Lo Wei loaned Jackie out and instantly he became a huge star with Snake in Eagle’s Shadow (78) and then Drunken Master (78), leading Lo Wei to lock down his contract and double his salary. Even doubled, Jackie’s take was still less than US$1,000 for every movie, even though they were earning millions at the box office. In late 1979, Jackie defied Lo Wei and shot The Young Master (80) for Golden Harvest, and war erupted between Lo Wei, Golden Harvest, and the Sun Yee On triad who were backing Lo Wei. Desperate, Golden Harvest turned to an actor rumored to be enough of a badass that even the triads respected him: Jimmy Wong Yu. According to Jackie’s autobiography, I Am Jackie Chan, Willie Chan, his manager, told him: “Jimmy is going to try to broker a peace agreement between the Sun Yee On—that’s the triad group we’re dealing with—Lo Wei, and Golden Harvest. If he succeeds, we’re off the hook. If he fails, it really doesn’t matter because you won’t be around to find out.”

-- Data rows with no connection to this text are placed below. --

Calculated properties

Compound; System; Functional; Remark; ΔE_rxn for the bare film reacting with NH₃ to release H₂O, per 3 O exchanged for 2 N (negative = exothermic) [eV]
slab model of the tetragonal Hf₀.₅Zr₀.₅O₂ (112) surface (P42/nmc, free-standing, 8 cation layers); indexed on a 3.6 × 3.6 × 5.2 Å cell, Hf and Zr in alternate planes, with 1 × (3 O replaced by 2 N) on each face per 37 Å² cell; one-shot HSE06 on r2SCAN+rVV10 orbitals and geometries; "not checked against measurements; it may have no barrier to the lower form; rough, as the bare film leaves this phase; only metastable"; 4.390
slab model of the tetragonal HfO₂ (100) surface (P42/nmc, free-standing, 8 cation layers); indexed on a 3.6 × 3.6 × 5.2 Å cell, with 1 × (3 O replaced by 2 N) on each face per 37 Å² cell; PBEsol on r2SCAN+rVV10 geometries; "not checked against measurements; it may have no barrier to the lower form; rough, as the bare film leaves this phase; only metastable"; 4.637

When an O atom (in C6H19BHfN3O2; bonded to B and Hf; accepting an H bond from O) of the adsorbed product of the step B-O-H* + Hf(NMe2)4 → B-O-Hf(NMe2)3* + HNMe2 (earlier: BCl3 binds at O-H and loses Cl as HCl, then H2O replaces the grafted group's Cl with OH, releasing HCl (twice)) on α-cristobalite SiO2(101) with 4.9 single silanols per nm² (coverage 0.61 per nm²) is calculated with HSE06 ΔSCF on r²SCAN+rVV10 geometries (remark: its lab check passed, but had no case like this; the product may have lower forms), the O 1s core-level binding energy (CLBE, from the surface's pre-adsorption vacuum level, aligned to one measured peak) is 536.83 eV and the O 1s relative binding energy (substrate line set to zero) is -1.13 eV.

We ran ωB97M-V/C-PCM//B3LYP-D4 on the aqueous cleavage of the Si-Si bond of Si(SiH3)F2-SiH3 (a cluster model of silicon) by NH3 (3 further explicit waters, etchant at 1 mol/L, associative path) (remark: this method missed its lab check; the change with temperature is unreliable) and found that its log10 k (Eyring, per bond, k in s⁻¹, 80 °C, 1 M etchant) is -3.5.

When an N vacancy near the heterointerface of Al₀.₂₅Ga₀.₇₅N grown pseudomorphically on GaN(0001) (6.2 Å into the GaN from interface 2 (N-face (0001̄) GaN against Al₀.₂₅Ga₀.₇₅N), site bonded to 4 Ga) is calculated with TASK (remark: one site in one model; the same calculation in HSE06 missed its lab check), the U_eff (q = +2) is -0.17 eV, the U_eff (q = +1) is 2.81 eV and the U_eff (q = 0) is 0.04 eV.

When a Ti atom (bonded to 4 O) of gaseous tetraethoxotitanium (Ti(OEt)4) (free molecule) is calculated with PBEsol ΔSCF on r²SCAN+rVV10 geometries (remark: its calibration, in a metal, may not carry over; less sure for a transition metal in a compound), the Ti 2p3/2 core ionization energy (vacuum-level reference, calibrated using one measured peak) is 462.12 eV.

First-principles data

| crystal | symmetry | case | method | remark | surface formation energy [J/m²] |
|---|---|---|---|---|---|
| Mg-Ag-Ga compound Mg4Ag2Ga5 | No. 10 | (1 0 -3) facet | r2SCAN | perhaps lowered by a distortion | 0.78 |
| Zr4GeC2 | Cmcm | (001) surface | r2SCAN+rVV10 | - | 2.21 |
Simulation summary

formula  symmetry  system  functional  remark  result  observed
MgBeSi2P4  #82  -  PBEsol  -  lowest optical phonon frequency at Γ (imaginary shown as negative) 130.8 cm^-1  -
SnZnS2  #166  -  r2SCAN  -  density of states N(E) averaged over approximately E_F ± 0.2 eV 0.061 states/eV per atom  -
Mg4ScAg3  #229  -  HSE06  doubtful: it includes the strain energy of another functional's geometry  E_form -0.08 eV per atom  -
YAlO3  #26  -  HSE06  -  calculated smallest direct gap 6.108 eV  -
Al7P2Bi3Sb2  #160  -  PET-MAD-S 1.6 (machine-learned potential)  -  lowest optical phonon frequency at Γ (imaginary shown as negative) 27.96 cm^-1  -
IrPt3Rh4  #166  at 4.5 GPa  HSE03  -  calculated E_g 0.00 eV  -
zinc-blende GaN  F-43m  +1.2% biaxial strain in the (110) plane  PBEsol  -  volume per atom 11.6 Å³ per atom  unstrained GaN (P63mc): volume = 11.52 Å³/atom (diffraction)
Cd2SSe  #115  -  r2SCAN  -  volume per atom 27.1 Å³ per atom  -
Mg2TiO4  #12  -  r²SCAN+D3(BJ)  -  lowest optical phonon frequency at Γ (imaginary shown as negative) -165.8 cm^-1; average electronic part of the relative permittivity 3.849; long-wavelength index of refraction (isotropic average) 1.962  Mg2TiO4 (cubic, Fd-3m): refractive index = 1.959 (at 589 nm)
Au2AgSi  #166  -  MACE-MPA-0 (machine-learned potential)  doubtful: it relaxed to a cell whose proportions differ from the given one's by over 8%; without LO-TO splitting  highest optical phonon frequency at Γ 272 cm^-1  -
InAl3Sb2P2  #156  +1.5% uniaxial strain along [1-100]  r2SCAN  -  strain-induced change in total energy 1.744 meV per atom; longitudinal stress in uniaxial tension (+) or compression (−) 1.428 GPa  -
Sc5YO9  #157  -  r²SCAN0  -  volume per atom 11.3 Å³ per atom  -
Sc4Al3GaO12  P-1  -  vdW-DF-C09  doubtful: it includes the strain energy of another functional's geometry  E_form -3.44 eV per atom  -
Cd5S4Te  #119  -  PBEsol  -  calculated E_g 0.44 eV  CdS0.8Te0.2 (alloy): optical gap = 2.0 eV (film, direct allowed transition, Tauc plot)
B19 TiPd  Pmma  +2.25% shear strain between [001] and [100]  OFR2  -  density of states N(E) averaged over approximately E_F ± 0.2 eV 1.096 states/eV per atom; Fermi velocity averaged over the Fermi surface 3.108 10⁵ m/s; strain-induced change in total energy 0.786 meV per atom; shearing stress 0.819 GPa  -
Ba2LiAuAs2  P-6m2  -  HSE06  -  E_form -1.08 eV per atom  -
Cd3Zn3S2Te4  #8  +1% biaxial strain in the (001) plane  HSE06  -  calculated E_g 1.05 eV  -
Hf2Nb2Al3  P6/mmm  -  LDA  -  density of states N(E) averaged over approximately E_F ± 0.2 eV 0.855 states/eV per atom  -
InBN2  #115  -  PBEsol  -  volume per atom 9.9 Å³ per atom  -
Li3PSSe3  #8  -  HSE06  -  volume per atom 22.1 Å³ per atom  -
ZrHfGe2Sb2  #99  -  PBEsol  -  stiffness matrix element C33 223.9 GPa; stiffness matrix element C44 87.25 GPa; polarization-averaged intraband plasma energy 4.432 eV; basal-plane Drude plasma energy ħω_p 5.143 eV; orientation-averaged ρλ product 18.17 10⁻¹⁶ Ω m²; bulk resistivity × MFP, basal plane 13.55 10⁻¹⁶ Ω m²  -
Ba2YTaO6  C2/m  -  HSE06  -  E_form -3.34 eV per atom  -
RuNiSi2  #99  -  r2SCAN  -  density 7.331 g/cm^3; average distance from each atom to its closest neighbor 2.328 Å; a 3.104 Å; lattice parameter c 5.075 Å; mean Ru-site bond distance (CN = 6) 2.458 Å  -
BiN2F5  #71  -  rVV10  doubtful: the differences between the cells may be largely numerical noise or rounding; without LO-TO splitting  highest optical phonon frequency at Γ 2323 cm^-1  -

According to I Am Jackie Chan, “The summit meeting between Lo, Jimmy Wong Yu, and the Sun Yee On had apparently not gone well. The news wasn’t clear, but there had been some sort of altercation that had ended with the gathering being broken up by the police.” Whatever it was that happened, according to Wong Yu, everything worked out, Lo Wei got paid, the triads backed off, and Golden Harvest was happy enough to pay Wong Yu HK$2 million for his trouble. 

But the Eighties and Nineties weren’t kind to him. In 1972, he claims to have made 22 movies. Between 1983 and 2011 he only made eight. What happened in those years? “I opened a department store,” he said in the onstage Q&A. “I went into business. And I failed.” 

Wu Xia

Wu Xia

In 2011, he was lured back to filmmaking by director Peter Chan Ho-sun to play the ultimate bad dad in the action flick Wu Xia, where he went up against his errant surrogate son, played by Donnie Yen. Even at 68 years old, he refused to use a stunt double, causing great stress to the cast and crew. “I can do it myself,” he told them. “I don’t want a stuntman.” Almost immediately after shooting wrapped he suffered a stroke that paralyzed, ironically, the left side of his body. 

When Chang Cheh had approached Wong Yu about appearing in One-Armed Swordsman all the way back in 1967, Wong Yu had protested that his hero had his right arm cut off. He was righthanded, so why not cut off his character’s left arm? No one will care if you lose your left arm, Chang Cheh explained, and so Wong Yu spent a decade and a half with his right arm tied to his stomach in movie after movie, learning how to eat and fight with his left. Now the stroke had rendered his left arm useless. Throwing himself into rehab, even starring in two films soon afterwards, he took out a new lease on life, and today the effects are only slightly visible when he’s exhausted. But Jimmy Wong Yu is never exhausted. 

At 71, he brags: “I’ve never lost a drinking competition. I had two solicitors in Hong Kong witness that I can drink three bottles of Hennessy XO cognac in three hours with no bad effects. Even afterwards, I can still walk from the nightclub back to the hotel.” 

A few months ago, he had to fly coach and wound up punching out three kids who kept kicking the back of his seat. After the police explained to the young punks who Jimmy Wong Yu was, they declined to press charges. Asked if he’s ever lost a fight, he thinks for a minute then says: “About five years ago in Shanghai, I got in a fight with four policeman. I was very drunk. Anyways, I was winning. Then they tased me.” 

*More commonly known as “Jimmy Wang Yu” the man has “Jimmy Wong” on his business cards, and Kaiju Shakedown respectfully believes that a man is allowed to determine the spelling of his own stage name.